It's called evaporative cooling, and until recently the principle was the way the vast majority of Arizonans cooled their houses. (They are called swamp coolers down there.)
It only works in dry climates, but it makes such a difference.
Yeah, I'm from FL. Swamp coolers don't work most days. Just makes ya wetter. I was in Az a couple months ago and it was pretty neat figuring out that sweat truly does work.
Also - it only works for part of the summer; we're in our so-called "monsoon season" right now, and humidity is highly variable, but is generally above what most evap coolers will help with.
However, if there is some evaporation that can takes place (that is, the evap gradient is large enough to let it happen, but directly using that cooler air would make it uncomfortably humid), you can instead do what is called "evaporative chilling" (or something like that), where you run the water over a radiator, and the water evaporates, cooling the radiator (actually, removing the heat), and inside the radiator, you run coolant/water mix - that's your outdoor side. Inside you have another radiator, with a fan circulating air over it. It's something like an A/C system, with water/coolant as the "working fluid" and no compressor, just a pump. Think of it like a "dry evaporative cooler".

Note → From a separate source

First-principles data

hybrid DFT (HSE06) predicts that Cd3BeS4 (space group I-42m) has a calculated band gap of 2.75 eV.

Experimentally, Li3Sb (P63/mmc) has a band gap of 1.0 eV (α, Na3As type, thermal gap, approximate). HSE06+D3 predicts that Li3Sb (space group P63/mmc) has a calculated band gap of 0.73 eV.

HSE06+D3 predicts that Ag2MgSnTe4 (space group I-4) has a calculated band gap of 1.24 eV.

DD-r²SCANH with spin-orbit coupling gives Zn2GeSiAs4 (space group I-4) a calculated band gap of 1.30 eV.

This kind of system does work - it's actually used for industrial A/C systems as some kind of "pre-chiller" or something, but it isn't something you can buy for a home that I know of - but you can build it. But like all evap systems, once the humidity gets too high, it stops working.
Another kind of system that can be used here in Arizona, but few do because it is ugly, big, and works only so well - are something called "solar chimneys".
The simplest is just a large 2-3 story structure painted mostly white at the bottom and mostly black toward the top; the idea is that the sun warms it, sucking air thru it and out the top - the bottom end is connected to the house, to make a "forced draft" through the house.
The better way is to make a similar "chimney" on the opposite side of the house and add cooling pads and a fan at the top (basically a large diy swamp cooler). Misting can also be used. So you evap cool the air, which falls, enters the house, then is sucked up and out the other side by the "hot" chimney.
Another "hot climate" design for cooling is something that used to be found all over the middle east:
As you can see, this is basically the ancient form of "solar chimneys" - if we instead used these in Arizona, coupled with either monolithic dome construction and/or rammed earth, and below-grade construction (to take advantage of earth insulation and cooling) - it'd be so much better for energy use here in Arizona.
Oh, this irritated me so much growing up in Tucson. I would read about something like passive water heating, or all of the ways we could reduce our need for AC (even back growing up where climate change was more theoretical) and saw that people didn't care.
It only works in dry climates, but it makes such a difference.